Monday 30 March 2015

French student Hervé shares his thoughts on coming to ESSEC and studying in the Grande Ecole degree

In this interview, Adil questions Hervé Seck, 1st year ASC (French entrance exam track) student, on joining the ESSEC MSc in Management (Grande Ecole) programme.

Life before ESSEC
Born in Paris, I went to school in the 4th district in Paris but I've lived in northern Paris and Aubervilliers (which are more underprivileged areas). It provided me with very different experiences. For instance, in primary school I was baby-sat by a woman living in our street in an apartment of 30-35 m2 with her husband and her four children. On the other hand, I had a friend living in a big apartment in downtown Paris. Those experiences have taught me to be humble and to have perspective about life and my situation, how lucky I was to live my own life, even when my parents' business went bankrupt and we had hard times. Furthermore, my father is Senegalese and the Senegalese culture runs in my blood. Not only did it contribute to the background giving me perspective, but also it has made me someone easy to get on with and who needs to enjoy himself a lot and have warm relationships.

On the Grande-Ecole programme 
What I like in the Grande-Ecole programme is that it gives me the opportunity to open my mind and do many things because I have to spend 9 months in a foreign country (exchange or internship), 18 months in a company (internships, apprenticeship), and the possibility to chose the topics I want to study during my master years. I think the most interesting thing about the programme is how both flexible and professionalising it is.

On life at ESSEC so far
So far, what I've found the most fascinating is the PCE, a real consulting mission. As soon as my first year, I'm working for SNCF, the national railway company, and it is a very concrete start in the professional world. After all these years of theoretical learning, especially coming out of a Prépa (preparatory class), I think it is essential to get into the swing of things and start practising because we are absolutely ready for that. And the more work experience we have before graduating, the better it is.

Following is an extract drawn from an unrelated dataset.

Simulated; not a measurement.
{"formula": "BiMn3O8", "space_group": "P4_332", "property": "magnetocrystalline anisotropy and orbital moments", "method": {"name": "r²SCAN with spin–orbit coupling, by second variation with a local stand-in for r²SCAN's exchange–correlation kernel in the spins' response", "program": "dft", "known_error": "We haven't tested its orbital moments against measurements."}, "notes": ["The crystal and its order are cubic, so to second order in the coupling no direction is favoured. The fourth-order constant that is left isn't calculated.", "Orbital moments are means over a site's atoms, within atomic spheres, in second variation, and positive where parallel to the atom's spin.", "The finest k-mesh has 27 points, with 320 empty bands and a smearing of 0.05 eV.", "An element's sites are numbered as they come in the structure.", "The remaining notes are on the crystal's structure and ground state.", "In our tests on oxides, the gap in r²SCAN with a U missed measured ones by 0.5 eV on average, and was about as often too wide as too narrow.", "r²SCAN+U can choose the wrong magnetic order, or give one to a crystal that really has none."], "values": {"anisotropy_constant_MJ_per_m3": null, "spin_magnetisation_T": 0.61, "orbital_moments_μB": {"spins along a": {"Bi": 0.008, "Mn": -0.018, "O1": 0.002}}}, "structure": {"cell": {"a": 8.473}, "sites": [["Bi", "4a", 0.125, 0.125, 0.125], ["Mn", "12d", 0.125, 0.5983, 0.6517], ["O", "8c", 0.3761, 0.3761, 0.3761], ["O", "24e", 0.0707, 0.8617, 0.097]], "relaxed_in": "r²SCAN+U (U = 1.7 eV on Mn)", "starting_structure": "a calculated one from the Alexandria database"}, "ground_state": {"method": "r²SCAN+U", "program": "dft", "energy_above_hull_meV_per_atom": 123, "magnetic_order": "ferromagnetic"}, "notes_on_the_results": {"notes": ["Spin–orbit coupling is added to the collinear state by second variation. In r²SCAN the spin moments within atomic spheres are Bi −0.06, Mn 2.46, O1 0.03, O2 −0.07 μB. This calculation leaves out the U, so its moments and gap differ from the ground state's. Without spin–orbit coupling, and on a rough k-mesh, the gap is about 1.1 eV."]}, "run_times": {"this_property": ["r²SCAN single point with force-theorem magnetic anisotropy (48 atoms, 3×3×3 k-mesh, spin-polarised): 2.7 min on 16 vCPUs (Intel Xeon)."]}}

On the uniqueness of ESSEC 
In my opinion, it is rare to find a school where the student life is so intense (at least in France, from what I've heard). For the last two months, I've hardly found time to breathe! Students may develop skills through their associations and they enjoy it a lot, many events are staged... conferences, sports teams, etc. (aside courses and application for jobs). You always have something to do!

Tuesday 10 March 2015

What to expect from your first few months at ESSEC

Studying at ESSEC 

If you are an international student I advise you to attend the French training session before the course starts, even if you already have a pretty good level. These are weeks of pure enjoyment. My month typically consisted of trips to surrounding regions, salsa lessons, dinner parties and late nights in Paris. It’s sort of the calm before the storm, because when the work starts things get a bit less relaxed.

The pre-MSc courses can be a shock to the system. Having given up maths for good at the age of 15, I found myself staring cluelessly at the blackboard in my first pre-MSc Mathematics class wondering whether the course was being taught in French or English. The content comes thick and fast, because the pre-MSc courses are designed to bring you up to the requisite level for you to complete the core courses, regardless of your pre-existing level. If you haven’t studied maths, accounting, finance, statistics, excel or micro-economics I would suggest brushing up a little before your arrival, otherwise you might find yourself playing catch up, like I did!

You have to validate 25 “UVs” to graduate from ESSEC. 1 UV is basically a class. 8 of these UVs have to consist of 8 out of the 9 available core modules. Courses are generally available in French and English but don’t worry if you’re not a fluent French speaker, it’s completely optional if you wish to classes in French.

Between January and July, I’m taking part in something called the International Sports Marketing Chair. A Chair is study track which allows students to complete research and delve deeper into their areas of interest. The International Sports Marketing Chair is completed in partnership with Adidas, Heineken and Havas and some of the field work in recent years has consisted of visiting UEFA headquarters in Switzerland, a trip to the Emirates stadium in London and attending a conference in Qatar. It’s ideal for someone who wants to work in sport, as I hope to. Some chairs are quite selective, in particular the LVMH luxury brand management chair - so it’s good to have some work experience on your CV to maximise your chances.
International Sports Marketing Chair trip to Clairefontaine, home of French football

This is just a small snapshot of some of the academic options available at the beginning of your ESSEC life. The programme is truly flexible, and after the first term you can basically study what you want, when you want, where you want!